* Exercise description *
Print the data exactly as it appears, keeping every word.

* Data excerpt *
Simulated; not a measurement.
{"formula": "NaBr", "space_group": "Fm-3m", "property": "sound speeds, the Debye temperature, and rough estimates of the thermal conductivity", "method": {"name": "Christoffel's equation for sound, starting from the crystal as relaxed in revPBE+D3", "program": "dft", "run_in": "revPBE+D3", "by_quantity": ["Debye temperature, longitudinal speed of sound, transverse speed of sound: revPBE+D3, from the elastic constants"], "in_general": "The elastic constants, from strained cells in the ground state's own method, give the speeds and the Debye temperature. Cahill's model gives the conductivity of a glass, and Slack's formula a rough one for the crystal, with no scattering calculated and the anharmonicity guessed from Poisson's ratio. In our test on 51 measured crystals, with r²SCAN's elastic constants, Slack's was typically off by a factor of 2.6, either way. The ground state's own program gives the stresses. Our own scripts fit the elastic constants to them, and apply the published formulas."}, "structure": {"cell": {"a": 5.893}, "sites": [["Na", "4a", 0, 0, 0], ["Br", "4b", 0.5, 0.5, 0.5]], "relaxed_in": "revPBE+D3", "starting_structure": "a measured one from the Crystallography Open Database"}, "values": {"longitudinal_sound_speed_of_a_polycrystal_in_km/s": 3.53, "shear_sound_speed_of_a_polycrystal_in_km/s": 2.04, "Debye_mean_of_the_sound_speeds_in_km/s": 2.22, "highest_sound_speed_in_any_direction_in_km/s": 4.03, "lowest_sound_speed_in_any_direction_in_km/s": 1.7, "acoustic_impedance_of_a_polycrystal_in_MRayl": 11.8, "Debye_temperature_from_the_elastic_constants_in_K": 225, "least_lattice_thermal_conductivity_at_300_K_by_Cahill's_model_in_W/(m_K)": 0.47, "lattice_thermal_conductivity_at_300_K_by_Slack's_formula_in_W/(m_K)": 5.2}, "notes_on_the_results": {"notes": ["Sound, from the elastic constants by the DFT code's revPBE+D3: in a polycrystal 3.53 km/s lengthwise and 2.04 in shear, from a bulk modulus of 23.0 GPa, a shear modulus of 13.9 GPa and a density of 3.34 g/cm³. Its acoustic impedance is 11.8 MRayl.", "The three waves' speeds in km/s are 4.03, 1.70 and 1.70 along a. Over all directions they range from 1.70 to 4.03.", "Debye temperature: 225 K, from a mean speed of 2.22 km/s, which is over the single crystal's directions and weights the slowest waves most.", "Cahill's model gives 0.47 W/(m K) at 300 K for the conductivity that its lattice would have as a glass, which is roughly the least that it could have.", "Slack's formula gives 5.2 W/(m K) at 300 K, for 2 atoms in the primitive cell and a Grüneisen parameter of 1.49, which is only guessed from Poisson's ratio, 0.25. No scattering of phonons was calculated."]}, "run_times": {"this_calculation": ["revPBE+D3 relaxation in a fixed cell for the elastic constants, 2 runs (2 atoms, 7×7×7 k-mesh, 1 step): 1 to 3 s each on 4 vCPUs (Intel Xeon)."]}}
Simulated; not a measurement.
{"formula": "CsEuF3", "space_group": "Pm-3m", "property": "Bader charges", "method": {"name": "r²SCAN, with Bader's analysis of the density", "program": "our DFT code", "known_error": "In our tests on over 100 crystals, our DFT code's and VASP's mean charges of an element differed by 0.01 e in the median, and by about 0.3 e at most, in perchlorates, where our DFT code's match a calculation with all the electrons."}, "notes": ["A Bader charge is not an oxidation state: in a salt it's usually smaller, and in an alloy it also counts how the atoms share the space.", "Our own script averages the atoms' charges, and gives any maximum of the density on a bond between two like atoms of a non-metal or metalloid to those atoms.", "Electrons between the atoms, as in an electride, count as an atom's unless the density has a maximum there.", "The remaining notes are on the crystal's structure and ground state.", "r²SCAN can make the volume of a compound of divalent Eu 5% too small.", "r²SCAN can choose the wrong magnetic order in a metal."], "caution": "The crystal's structure or ground state is in some doubt; see the notes after the results.", "values": {"mean_charges_e": {"Cs": 0.9, "Eu": 1.68, "F": -0.86}, "mean_basin_volumes_Å3": {"Cs": 37.2, "Eu": 18.4, "F": 17.8}}, "structure": {"cell": {"a": 4.778}, "sites": [["Cs", "1a", 0, 0, 0], ["Eu", "1b", 0.5, 0.5, 0.5], ["F", "3c", 0, 0.5, 0.5]], "relaxed_in": "r²SCAN", "starting_structure": "a calculated one from the Materials Project"}, "ground_state": {"method": "r²SCAN", "program": "our DFT code", "energy_above_hull_meV_per_atom": 19, "magnetic_order": "ferromagnetic", "kind_of_order_is_decided_in_this_method": false}, "notes_on_the_results": {"notes": ["The remaining notes are on the crystal's structure and ground state.", "The magnetic order is undecided, since the lowest states are too close to rank with confidence.", "r²SCAN puts europium's filled 4f states too high, which often closes a gap, and then makes its magnetic order unreliable. In that functional the crystal's electrons nearly fill whole bands, so the real one may well be a semiconductor."]}, "run_times": {"this_property": ["Our DFT code, r²SCAN single point with Bader charges (5 atoms, 864 k-points, spin-polarised): 19 s on 4 vCPUs (AMD EPYC)."]}}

* Task response *
Simulated; not a measurement.
{"formula": "NaBr", "space_group": "Fm-3m", "property": "sound speeds, the Debye temperature, and rough estimates of the thermal conductivity", "method": {"name": "Christoffel's equation for sound, starting from the crystal as relaxed in revPBE+D3", "program": "dft", "run_in": "revPBE+D3", "by_quantity": ["Debye temperature, longitudinal speed of sound, transverse speed of sound: revPBE+D3, from the elastic constants"], "in_general": "The elastic constants, from strained cells in the ground state's own method, give the speeds and the Debye temperature. Cahill's model gives the conductivity of a glass, and Slack's formula a rough one for the crystal, with no scattering calculated and the anharmonicity guessed from Poisson's ratio. In our test on 51 measured crystals, with r²SCAN's elastic constants, Slack's was typically off by a factor of 2.6, either way. The ground state's own program gives the stresses. Our own scripts fit the elastic constants to them, and apply the published formulas."}, "structure": {"cell": {"a": 5.893}, "sites": [["Na", "4a", 0, 0, 0], ["Br", "4b", 0.5, 0.5, 0.5]], "relaxed_in": "revPBE+D3", "starting_structure": "a measured one from the Crystallography Open Database"}, "values": {"longitudinal_sound_speed_of_a_polycrystal_in_km/s": 3.53, "shear_sound_speed_of_a_polycrystal_in_km/s": 2.04, "Debye_mean_of_the_sound_speeds_in_km/s": 2.22, "highest_sound_speed_in_any_direction_in_km/s": 4.03, "lowest_sound_speed_in_any_direction_in_km/s": 1.7, "acoustic_impedance_of_a_polycrystal_in_MRayl": 11.8, "Debye_temperature_from_the_elastic_constants_in_K": 225, "least_lattice_thermal_conductivity_at_300_K_by_Cahill's_model_in_W/(m_K)": 0.47, "lattice_thermal_conductivity_at_300_K_by_Slack's_formula_in_W/(m_K)": 5.2}, "notes_on_the_results": {"notes": ["Sound, from the elastic constants by the DFT code's revPBE+D3: in a polycrystal 3.53 km/s lengthwise and 2.04 in shear, from a bulk modulus of 23.0 GPa, a shear modulus of 13.9 GPa and a density of 3.34 g/cm³. Its acoustic impedance is 11.8 MRayl.", "The three waves' speeds in km/s are 4.03, 1.70 and 1.70 along a. Over all directions they range from 1.70 to 4.03.", "Debye temperature: 225 K, from a mean speed of 2.22 km/s, which is over the single crystal's directions and weights the slowest waves most.", "Cahill's model gives 0.47 W/(m K) at 300 K for the conductivity that its lattice would have as a glass, which is roughly the least that it could have.", "Slack's formula gives 5.2 W/(m K) at 300 K, for 2 atoms in the primitive cell and a Grüneisen parameter of 1.49, which is only guessed from Poisson's ratio, 0.25. No scattering of phonons was calculated."]}, "run_times": {"this_calculation": ["revPBE+D3 relaxation in a fixed cell for the elastic constants, 2 runs (2 atoms, 7×7×7 k-mesh, 1 step): 1 to 3 s each on 4 vCPUs (Intel Xeon)."]}}
Simulated; not a measurement.
{"formula": "CsEuF3", "space_group": "Pm-3m", "property": "Bader charges", "method": {"name": "r²SCAN, with Bader's analysis of the density", "program": "our DFT code", "known_error": "In our tests on over 100 crystals, our DFT code's and VASP's mean charges of an element differed by 0.01 e in the median, and by about 0.3 e at most, in perchlorates, where our DFT code's match a calculation with all the electrons."}, "notes": ["A Bader charge is not an oxidation state: in a salt it's usually smaller, and in an alloy it also counts how the atoms share the space.", "Our own script averages the atoms' charges, and gives any maximum of the density on a bond between two like atoms of a non-metal or metalloid to those atoms.", "Electrons between the atoms, as in an electride, count as an atom's unless the density has a maximum there.", "The remaining notes are on the crystal's structure and ground state.", "r²SCAN can make the volume of a compound of divalent Eu 5% too small.", "r²SCAN can choose the wrong magnetic order in a metal."], "caution": "The crystal's structure or ground state is in some doubt; see the notes after the results.", "values": {"mean_charges_e": {"Cs": 0.9, "Eu": 1.68, "F": -0.86}, "mean_basin_volumes_Å3": {"Cs": 37.2, "Eu": 18.4, "F": 17.8}}, "structure": {"cell": {"a": 4.778}, "sites": [["Cs", "1a", 0, 0, 0], ["Eu", "1b", 0.5, 0.5, 0.5], ["F", "3c", 0, 0.5, 0.5]], "relaxed_in": "r²SCAN", "starting_structure": "a calculated one from the Materials Project"}, "ground_state": {"method": "r²SCAN", "program": "our DFT code", "energy_above_hull_meV_per_atom": 19, "magnetic_order": "ferromagnetic", "kind_of_order_is_decided_in_this_method": false}, "notes_on_the_results": {"notes": ["The remaining notes are on the crystal's structure and ground state.", "The magnetic order is undecided, since the lowest states are too close to rank with confidence.", "r²SCAN puts europium's filled 4f states too high, which often closes a gap, and then makes its magnetic order unreliable. In that functional the crystal's electrons nearly fill whole bands, so the real one may well be a semiconductor."]}, "run_times": {"this_property": ["Our DFT code, r²SCAN single point with Bader charges (5 atoms, 864 k-points, spin-polarised): 19 s on 4 vCPUs (AMD EPYC)."]}}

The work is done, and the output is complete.